Supreme Court of Vermont.

State of Vermont v. Harley L. Breer, Jr.

NO. 2016–338

Decided: October 01, 2016

Beth Robinson, Associate Justice, Harold E. Eaton, Jr., Associate Justice


In the above-entitled cause, the Clerk will enter:

¶ 1. Defendant Harley Breer appeals the trial court's decision to deny defendant's motion to review his hold without bail order. We affirm.

¶ 2. Defendant was previously convicted in 2003 of three different felonies and subsequently released on conditions of probation. On December 8, 2011, he was charged with several new crimes including two counts of second-degree aggravated domestic assault, 13 V.S.A. § 1044(a)(2)(A), and one count of second-degree unlawful restraint, id. § 2406(a)(3).1 On the same date, he was charged with his fifth and sixth violations of his probation (VOPs) conditions, based on the new criminal charges.2 At the arraignment for the VOPs and the new charges, the trial court issued a hold without bail order from the bench. In this order, the court specifically noted defendant's sixteen prior convictions, including an escape conviction, and seven failures under either parole or probation supervision. As a result, the court held defendant without bail on the VOPs as well as the new criminal charges. Finally, the court noted that defendant could request a hearing date to challenge the hold without bail order on the new criminal charges.

¶ 3. While defendant was being held pending trial and prior to his bail hearing, the State charged defendant on April 6, 2012, with two counts of sexual assault and one count of violating an abuse prevention order,3 id. §§ 3252(a)(1), 1030(b); then, on June 25, 2012, the State charged defendant with another count of violating an abuse prevention order,4 id. § 1030(b), and, on August 9, 2013, charged him with numerous counts of attempting to violate his conditions of release while in custody.5 Id. § 7559(e). In each new charge, the trial court noted at arraignment that defendant was being held without bail pending trial, but imposed conditions during his custody.
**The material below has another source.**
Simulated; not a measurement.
{"property": "XPS core-level shifts at a defect", "host": "α-Al₂O₃", "formula": "Al2O3", "space_group": "R-3c", "defect": "Mg on a site of Al", "symbol": "Mg_Al(-1)", "charge": -1, "series": ["Core-level shifts of the host's atoms around a guest on a site of Al in α-Al₂O₃"], "method": "Every value is calculated by DFT, and not measured, in the plane-wave PAW program VASP 6.6.1. The cell has 190 sites, on a lattice from r²SCAN in our DFT code, with one mean-value k-point, a cutoff of 410 eV and the PAW files Al_GW, Mg_GW and O. The start is the lowest state of this charge in an earlier search of many sites, shapes and spins, in r²SCAN and HSE06. Its relaxation is in the meta-GGA r²SCAN, as a closed shell. That state's bonds, charges and core levels are used to choose at most three atoms, within 5.5 Å of the defect. On that structure, r²SCAN, the screened hybrid HSE06 and the GGA PBEsol give each one's binding energy as the difference of two total energies (ΔSCF), without and with a whole core hole. Its electron leaves the cell, the valence electrons relax, and the atoms and the other core electrons are held. The hole has no spin, and there is no spin–orbit coupling. Such an energy holds a constant of the PAW file, so only its shift is given, from a reference in the same supercell. Our own code aligns each cell with the perfect one by its far atoms' core levels, and takes out the potential of a charged defect's images, as Kumagai and Oba's point charges (Phys. Rev. B 89, 195205) in the crystal's calculated static permittivity. Bader charges are from critic2. The warm-ups start from neutral atoms' density, which in a charged cell draws a harmless warning from VASP's mixer (BRMIX).", "definitions": "A positive shift is to a higher binding energy. It's that between two peaks of one sample, with one Fermi level, in the limit of few defects. A defect that moves the Fermi level also moves all the peaks together, which isn't counted. A charged defect's own potential is counted, with no screening by free carriers or by a nearby defect of the other sign. The initial-state part is from the Kohn–Sham core level in the ground state, and the screening part is the rest, which is negative where the electrons screen the hole better than at the reference. The final state is the one that an SCF with a closed shell reached, and there are no satellites, widths or intensities. Few atoms lie beside a dilute defect, so a shift doesn't show that its peak could be seen. A small v is a vacancy.", "lab_check": "This method missed its lab check, whose mark was a mean miss of 25%. On 36 shifts of a host's atom with one or two known bonds changed, r²SCAN's mean miss was 0.63 eV, or 56% of the measured shifts' mean size (59% in HSE06 and 52% in PBEsol). Of the 34 that were measured at 0.3 eV or more, it gave 33 the right sign and 1 almost no shift, but it gave the smaller shift of Si–H in silicon the wrong sign. All are lines of O, C, Si, Ge or As, so no metal's line was checked, and none was measured at a lone defect in a bulk crystal. They are of the same bond at a surface, at an interface or in a film, where its strain, screening and charge differ. Our shift was too large in 13 of the 14 where our defect was charged (mostly O–H), and too small in 15 of the 22 where it was neutral. On 6 shifts between two forms of a guest, mostly in heavily doped or implanted samples, r²SCAN's mean miss was 2.55 eV (89%), with every sign right. Most of that miss is from two shifts in SiO₂ between forms of opposite charge, which it made about 2.5 times too large.", "known_error": "In our tests in r²SCAN, a cell about twice as large moved 35 shifts at 16 charged defects by a mean 0.02 eV (1.5% of their mean size) and at most 0.08, and 12 shifts at 6 neutral ones by a mean 0.04 eV (6%) and at most 0.15, at a deep defect in silicon. A cutoff of 600 eV with harder PAW files for the light elements moved 20 shifts by a mean 0.01 eV (0.7%). Like atoms' core levels in the perfect cells differ by up to 0.04 eV, and mostly by under 0.01, so a shift of under 0.1 eV means little. Searching 61 defects again, with three times the random moves, found a lower state at 7 of their 183 stable charges (4%).", "notes": ["Mg's own line isn't given, as this defect is the reference for Mg's other forms in this crystal."], "lines": [{"line": "O 1s", "atom": "O2", "which": "the O whose bonds the defect changes most, or one of several such, which is on or near a site of its own, 1.9 Å from the nearest part of the defect", "neighbours_in_r²SCAN": "3 Al at 1.81 to 1.92 Å and 1 Mg at 1.95 Å", "Bader_charge_in_r²SCAN_e": -1.66, "against": "the line of O in the perfect crystal", "shift_eV": {"r²SCAN": -0.87, "HSE06": -0.87, "PBEsol": -0.85}, "agreement_between_methods": "The three methods agree on the sign. They span 0.02 eV, or 2% of their mean size.", "parts_in_r²SCAN_eV": {"initial_state": -0.99, "screening": 0.12}, "alignment_and_images_included_in_r²SCAN_eV": -0.36, "reference_sites_in_r²SCAN": [{"neighbours": "4 Al at 1.86 to 1.97 Å", "Bader_charge_e": -1.67}]}, {"line": "Al 2p", "atom": "Al8", "which": "of the Al at and around the defect, the one with the largest initial-state shift, which is on or near a site of its own, 2.7 Å from the nearest part of the defect", "neighbours_in_r²SCAN": "6 O at 1.89 to 1.93 Å", "Bader_charge_in_r²SCAN_e": 2.51, "against": "the line of Al in the perfect crystal", "shift_eV": {"r²SCAN": -0.57, "HSE06": -0.57, "PBEsol": -0.55}, "agreement_between_methods": "The three methods agree on the sign. They span 0.02 eV, or 4% of their mean size.", "parts_in_r²SCAN_eV": {"initial_state": -0.57, "screening": 0.0}, "alignment_and_images_included_in_r²SCAN_eV": -0.35, "reference_sites_in_r²SCAN": [{"neighbours": "6 O at 1.86 to 1.97 Å", "Bader_charge_e": 2.51}]}], "structure_in_r²SCAN": {"shape": "One Mg lies on a 6-fold site of Al, with 6 O at 1.95 to 2.09 Å.", "largest_force_eV_per_Å": 0.02, "triplet_above_the_closed_shell_at_this_structure_and_k_point_eV": 7.51, "nearest_and_most_shifted_atoms": {"columns": "atom, x, y and z (Å from the defect's middle), Bader charge (e), and initial-state shift (eV; Al 2p and O 1s) from its own site in the perfect crystal, or for one of the defect's own atoms from its reference", "rows": ["Mg1 0.000 0.000 0.000 +1.66 –", "O2 -0.997 -1.465 0.810 -1.66 -0.99", "O3 -0.770 1.597 0.810 -1.66 -0.99", "O4 1.768 -0.131 0.810 -1.66 -0.99", "O5 -1.505 -0.014 -1.448 -1.66 -0.90", "O6 0.740 1.311 -1.448 -1.66 -0.90", "O7 0.765 -1.296 -1.448 -1.66 -0.90", "Al8 0.000 0.000 -2.661 +2.51 -0.57", "Al9 2.360 -1.358 -0.549 +2.51 -0.48", "Al10 -2.356 -1.364 -0.549 +2.51 -0.48", "Al11 -0.004 2.723 -0.549 +2.51 -0.48", "Al12 -0.008 -2.752 1.614 +2.51 -0.45", "Al13 2.388 1.369 1.614 +2.51 -0.45", "Al14 -2.380 1.384 1.614 +2.51 -0.45", "O15 1.648 -2.643 0.776 -1.68 -0.39", "O16 1.466 2.749 0.777 -1.68 -0.39"]}, "primitive_cell_Å": ["-4.7596 0.0000 0.0000", "2.3798 -4.1219 0.0000", "-2.3798 1.3740 4.3321"], "supercell_matrix": [[-2, -3, -1], [0, 2, -1], [3, 0, -1]], "nearest_image_Å": 12.7}, "run_times": ["r²SCAN relaxation in VASP, with core levels and a triplet's single point (190 atoms): 739 s on 16 vCPUs (AMD EPYC).", "r²SCAN relaxation of the perfect cell in VASP, with core levels and Bader charges (190 atoms): 284 s on 16 vCPUs (AMD EPYC).", "r²SCAN single point in VASP, and its Bader charges in critic2, 2 runs (190 atoms): 188 to 226 s each on 16 vCPUs (AMD EPYC, Intel Xeon).", "r²SCAN single points without a core hole and with each, in VASP, from a semilocal warm-up, 3 runs (190 atoms): 305 to 773 s each on 16 vCPUs (AMD EPYC).", "r²SCAN single point without a core hole, in VASP, from a semilocal warm-up (190 atoms): 147 s on 16 vCPUs (AMD EPYC).", "HSE06 single point without a core hole, in VASP, from a semilocal warm-up, 2 runs (190 atoms): 979 to 1,522 s each on 16 vCPUs (AMD EPYC).", "HSE06 single point with a core hole, in VASP, from a semilocal warm-up, 4 runs (190 atoms): 728 to 1,133 s each on 16 vCPUs (AMD EPYC, Intel Xeon).", "PBEsol single points without a core hole and with each, in VASP, from a semilocal warm-up, 3 runs (190 atoms): 177 to 247 s each on 16 vCPUs (AMD EPYC, Intel Xeon).", "PBEsol single point without a core hole, in VASP, from a semilocal warm-up (190 atoms): 63 s on 16 vCPUs (Intel Xeon)."]}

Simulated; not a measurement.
{"formula": "ScAlO3", "space_group": "Pnma", "property": "phonon spectrum", "method": {"name": "harmonic phonons by finite displacements in r²SCAN", "program": "The DFT code for the forces and phonopy 4.13 for the interpolation, with our own scripts for the force constants and sums", "known_error": "In our tests of r²SCAN on insulators without moments, the highest optical frequency at Γ, without any longitudinal shift, was typically 1.3% from the measured one (91 crystals) and the entropy at 298 K 1.2% (62), with nine in ten within about 6 and 4%, but one soft polar mode was 30% too low."}, "notes": ["The force constants are from frozen waves at 10 distinct wavevectors, on a superlattice that is at least 14 Å across.", "The LO–TO splitting is from Born charges and ε∞ found by perturbation theory with r²SCAN.", "The optical frequencies at Γ are without the shift of the longitudinal modes.", "The sums over the modes are given whether or not the crystal survives to each temperature, and leave out anharmonicity and thermal expansion.", "An instability between the calculated wavevectors could be missed, as could a weak one to a uniform strain.", "The Debye temperature is that of a Debye spectrum with the same mean frequency, and can lie far from the usual one, which rests on the sound waves.", "The dispersion's lines are in the reciprocal axes of the conventional cell, and run from Γ up to the wave that doubles the primitive cell. A point with * is interpolated, which is least sure for the lowest branches, and can make a real mode imaginary. At ζ = 0 the longitudinal modes have their shift for that direction.", "Wavevectors q are in the reciprocal axes of the conventional cell.", "The remaining notes are on the crystal's structure and ground state.", "The gap in r²SCAN is typically 20 to 30% too narrow, by our tests."], "values": {"has_imaginary_modes": false, "highest_frequency_cm-1": 811, "optical_frequencies_at_gamma_cm-1": [151, 206, 213, 214, 220, 225, 234, 236, 242, 249, 267, 289, 313, 318, 326, 347, 352, 353, 357, 385, 386, 402, 403, 409, 415, 423, 425, 426, 460, 462, 464, 473, 476, 484, 486, 493, 499, 503, 506, 512, 553, 556, 584, 584, 588, 590, 625, 627, 632, 632, 653, 664, 691, 696, 698, 717, 728], "highest_longitudinal_frequency_at_gamma_cm-1": 811, "frequencies_at_zone_boundary_cm-1": {"q = (0, 1/2, 0)": [120, 120, 136, 136, 168, 168, 213, 213, 231, 231, 237, 237, 275, 275, 288, 288, 335, 335, 346, 346, 364, 364, 380, 380, 385, 385, 420, 420, 438, 438, 446, 446, 468, 468, 484, 484, 503, 503, 508, 508, 524, 524, 541, 541, 574, 574, 576, 576, 621, 621, 640, 640, 644, 644, 677, 677, 730, 730, 744, 744], "q = (1/2, 0, 1/2)": [133, 133, 168, 168, 200, 200, 206, 206, 219, 219, 269, 269, 295, 295, 304, 304, 306, 306, 332, 332, 338, 338, 366, 366, 379, 379, 417, 417, 426, 426, 459, 459, 460, 460, 484, 484, 485, 485, 492, 492, 512, 512, 558, 558, 583, 583, 607, 607, 618, 618, 658, 658, 662, 662, 703, 703, 711, 711, 720, 720], "q = (1/2, 1/2, 0)": [141, 141, 141, 141, 194, 194, 194, 194, 251, 251, 251, 251, 286, 286, 286, 286, 332, 332, 332, 332, 371, 371, 371, 371, 406, 406, 406, 406, 446, 446, 446, 446, 482, 482, 482, 482, 499, 499, 499, 499, 529, 529, 529, 529, 592, 592, 592, 592, 607, 607, 607, 607, 648, 648, 648, 648, 760, 760, 760, 760], "q = (0, 0, 1/2)": [152, 152, 162, 162, 181, 181, 186, 186, 232, 232, 250, 250, 273, 273, 304, 304, 321, 321, 330, 330, 342, 342, 380, 380, 400, 400, 424, 424, 440, 440, 449, 449, 467, 467, 477, 477, 480, 480, 508, 508, 523, 523, 533, 533, 544, 544, 574, 574, 603, 603, 634, 634, 670, 670, 683, 683, 738, 738, 771, 771], "q = (1/2, 0, 0)": [152, 152, 163, 163, 195, 195, 214, 214, 219, 219, 234, 234, 263, 263, 314, 314, 319, 319, 336, 336, 365, 365, 379, 379, 388, 388, 405, 405, 418, 418, 466, 466, 472, 472, 496, 496, 507, 507, 508, 508, 529, 529, 538, 538, 565, 565, 582, 582, 624, 624, 626, 626, 655, 655, 658, 658, 728, 728, 776, 776], "q = (0, 1/2, 1/2)": [167, 167, 173, 173, 192, 192, 195, 195, 204, 204, 232, 232, 273, 273, 291, 291, 326, 326, 338, 338, 364, 364, 378, 378, 398, 398, 400, 400, 439, 439, 458, 458, 458, 458, 486, 486, 498, 498, 501, 501, 516, 516, 544, 544, 548, 548, 589, 589, 590, 590, 618, 618, 666, 666, 679, 679, 751, 751, 766, 766], "q = (1/2, 1/2, 1/2)": [175, 175, 175, 175, 188, 188, 188, 188, 249, 249, 249, 249, 295, 295, 295, 295, 321, 321, 321, 321, 343, 343, 343, 343, 396, 396, 396, 396, 444, 444, 444, 444, 485, 485, 485, 485, 502, 502, 502, 502, 521, 521, 521, 521, 579, 579, 579, 579, 644, 644, 644, 644, 672, 672, 672, 672, 730, 730, 730, 730]}, "dispersion_cm-1": {"(ζ, 0, 0)": {"ζ = 0": [0, 0, 0, 151, 206, 213, 217, 220, 225, 234, 236, 242, 249, 267, 289, 318, 326, 347, 352, 353, 357, 362, 385, 386, 403, 409, 409, 415, 423, 425, 426, 462, 464, 473, 475, 476, 484, 493, 499, 503, 506, 512, 553, 556, 575, 583, 584, 588, 625, 627, 631, 632, 641, 664, 691, 694, 698, 717, 728, 811], "ζ = 1/4*": [82, 97, 157, 163, 198, 199, 209, 218, 221, 221, 242, 242, 244, 285, 286, 295, 324, 337, 341, 351, 359, 367, 373, 392, 395, 400, 400, 409, 413, 439, 447, 465, 474, 475, 476, 489, 491, 504, 507, 510, 519, 528, 531, 551, 559, 571, 591, 595, 601, 615, 629, 645, 647, 658, 673, 683, 711, 729, 742, 801], "ζ = 1/2": [152, 152, 163, 163, 195, 195, 214, 214, 219, 219, 234, 234, 263, 263, 314, 314, 319, 319, 336, 336, 365, 365, 379, 379, 388, 388, 405, 405, 418, 418, 466, 466, 472, 472, 496, 496, 507, 507, 508, 508, 529, 529, 538, 538, 565, 565, 582, 582, 624, 624, 626, 626, 655, 655, 658, 658, 728, 728, 776, 776]}, "(0, ζ, 0)": {"ζ = 0": [0, 0, 0, 151, 213, 214, 220, 225, 234, 236, 242, 249, 252, 267, 313, 318, 322, 326, 347, 352, 353, 357, 385, 386, 402, 403, 409, 415, 423, 425, 442, 460, 464, 473, 476, 484, 486, 493, 498, 499, 503, 512, 553, 556, 583, 584, 588, 590, 614, 625, 627, 632, 653, 664, 691, 696, 698, 717, 728, 764], "ζ = 1/4*": [62, 71, 97, 153, 192, 194, 209, 210, 230, 243, 247, 249, 257, 270, 302, 311, 320, 333, 349, 350, 352, 363, 385, 385, 390, 399, 399, 427, 429, 429, 447, 455, 465, 481, 482, 485, 487, 495, 501, 506, 511, 512, 542, 568, 572, 576, 581, 584, 624, 625, 626, 631, 649, 666, 666, 692, 721, 723, 730, 759], "ζ = 1/2": [120, 120, 136, 136, 168, 168, 213, 213, 231, 231, 237, 237, 275, 275, 288, 288, 335, 335, 346, 346, 364, 364, 380, 380, 385, 385, 420, 420, 438, 438, 446, 446, 468, 468, 484, 484, 503, 503, 508, 508, 524, 524, 541, 541, 574, 574, 576, 576, 621, 621, 640, 640, 644, 644, 677, 677, 730, 730, 744, 744]}, "(0, 0, ζ)": {"ζ = 0": [0, 0, 0, 151, 206, 213, 214, 220, 225, 234, 238, 242, 249, 289, 313, 318, 326, 347, 350, 352, 353, 357, 385, 386, 402, 403, 411, 415, 425, 426, 426, 460, 462, 473, 475, 476, 484, 486, 493, 499, 503, 506, 552, 556, 583, 584, 588, 590, 625, 627, 629, 631, 653, 664, 682, 691, 696, 717, 728, 809], "ζ = 1/4*": [86, 88, 157, 168, 188, 197, 205, 215, 220, 224, 229, 243, 268, 295, 299, 303, 304, 308, 338, 339, 369, 376, 378, 381, 391, 414, 418, 428, 433, 435, 445, 456, 462, 476, 477, 480, 482, 482, 490, 499, 500, 532, 533, 545, 554, 565, 574, 577, 611, 634, 636, 642, 647, 661, 681, 692, 723, 733, 736, 798], "ζ = 1/2": [152, 152, 162, 162, 181, 181, 186, 186, 232, 232, 250, 250, 273, 273, 304, 304, 321, 321, 330, 330, 342, 342, 380, 380, 400, 400, 424, 424, 440, 440, 449, 449, 467, 467, 477, 477, 480, 480, 508, 508, 523, 523, 533, 533, 544, 544, 574, 574, 603, 603, 634, 634, 670, 670, 683, 683, 738, 738, 771, 771]}}, "density_of_states": {"bin_width_cm-1": 50, "percent_of_modes": [0, 0, 3, 7, 8, 7, 8, 9, 8, 12, 10, 7, 7, 6, 5, 2, 0]}, "mean_frequency_cm-1": 435, "mean_frequency_by_element_cm-1": {"Sc": 279, "Al": 433, "O": 488}, "debye_temperature_of_the_mean_frequency_K": 835, "widest_gap_cm-1": 0, "zero_point_energy_meV_per_atom": 80.9, "vibrational_free_energy_meV_per_atom": {"50 K": 81, "100 K": 80, "200 K": 76, "298 K": 65, "600 K": 0, "1000 K": -141}, "vibrational_entropy_J_per_K_mol_atoms": {"50 K": 0.2, "100 K": 1.8, "200 K": 7.3, "298 K": 13.3, "600 K": 27.5, "1000 K": 39.4}, "isochoric_heat_capacity_J_per_K_mol_atoms": {"50 K": 0.8, "100 K": 4.3, "200 K": 12.3, "298 K": 17.3, "600 K": 22.6, "1000 K": 24.0}, "isochoric_specific_heat_at_298_K_J_per_g_K": 0.721, "mean_on_site_force_constant_N_per_m": {"Sc": 254, "Al": 331, "O": 248}, "rms_displacement_along_one_axis_at_298_K_Å": {"Sc": 0.062, "Al": 0.055, "O": 0.064}, "rms_displacement_along_one_axis_at_0_K_Å": {"Sc": 0.04, "Al": 0.041, "O": 0.05}, "rms_displacement_by_axis_at_298_K_Å": {"Sc": {"a": 0.056, "b": 0.067, "c": 0.062}, "Al": {"a": 0.055, "b": 0.056, "c": 0.056}, "O": {"a": 0.062, "b": 0.067, "c": 0.064}}}, "structure": {"cell": {"a": 5.223, "b": 7.211, "c": 4.929}, "sites": [["Sc", "4c", 0.0695, 0.25, 0.4784], ["Al", "4a", 0, 0, 0], ["O", "4c", 0.4555, 0.25, 0.6208], ["O", "8d", 0.1947, 0.5617, 0.6915]], "relaxed_in": "r²SCAN", "starting_structure": "a measured one from the Crystallography Open Database"}, "ground_state": {"method": "r²SCAN", "program": "dft", "energy_above_hull_meV_per_atom": 15, "magnetic_order": "none"}, "notes_on_the_results": {"notes": ["The zone's boundary is listed only where a wave doubles the cell. The softest mode there has 42% of its kinetic energy on Sc, 39% on O and 19% on Al, and moves the atoms mostly along c.", "The spectrum has no gap wider than 6 cm⁻¹."]}, "run_times": {"this_property": ["r²SCAN single point, 21 runs (20 atoms, 64 k-points): 8 to 21 s each on 4 vCPUs (AMD EPYC), summing to 5.7 min.", "r²SCAN single point, 92 runs: from 13 s (40 atoms, 32 k-points) to 55 s (80 atoms, 16 k-points) on 16 vCPUs, summing to 35 min.", "r²SCAN DFPT permittivity and Born charges with their ground state (20 atoms, 72 k-points, further k-points of its own for the field's response): 7 s on 16 vCPUs (AMD EPYC).", "phonopy, phonon spectrum and thermal properties from given force constants (20 atoms): 3 s on 4 vCPUs (AMD EPYC).", "phonopy, phonon density of states from given force constants (20 atoms): 2 s on 4 vCPUs (AMD EPYC).", "phonopy, phonon dispersion from given force constants (20 atoms): 1 s on 4 vCPUs (AMD EPYC).", "Together these used 9.9 vCPU-hours."]}}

¶ 4. Subsequently, defendant moved for release and requested that the court set bail, arguing that the evidence of guilt was not great. Defendant's bail hearing was held over three days in the summer of 2014. The trial court reviewed evidence in the form of affidavits, court documents, and audio recordings; it also heard testimony. In its subsequent written order, the trial court noted that there were two bases for holding defendant without bail: because he was charged with several offenses punishable by life imprisonment, 13 V.S.A. § 7553, and also because he was charged with violations of probation, 28 V.S.A. § 301(4). The trial court then made specific findings that the evidence of guilt on the criminal charges was great under § 7553. The trial court also concluded that, in relation to the VOP charges, defendant was a flight risk and that public safety required his detention. A three-justice panel of this Court affirmed the trial court's determination, concluding that the evidence supported the trial court's order and that, even if the evidence was insufficient to hold defendant without bail pursuant to 13 V.S.A. § 7553, defendant was properly held without bail under 28 V.S.A. § 301(4). State v. Breer, 2014 VT 132, ¶¶ 9–11, 198 Vt. 629, 112 A.3d 1273 (mem.).

¶ 5. On July 19, 2016, defendant filed a motion to review the trial court's hold without bail order. First, he claimed that the court improperly denied his bail for the VOPs because he was denied his rights under Vermont Rule of Criminal Procedure 32.1 to confront adverse witnesses and to present evidence on his behalf. Second, he asserted that the evidence of guilt was no longer great under 13 V.S.A. § 7553 on the charges punishable by life imprisonment because new exculpatory evidence came to light during discovery. Defendant argued that the new evidence was not known at the time of the prior hearings and was not modifying evidence being offered to challenge the State's evidence. As a result, defendant claimed that the new, allegedly exculpatory evidence should be used by the trial court to review its decision to hold him without bail and to set conditions of release.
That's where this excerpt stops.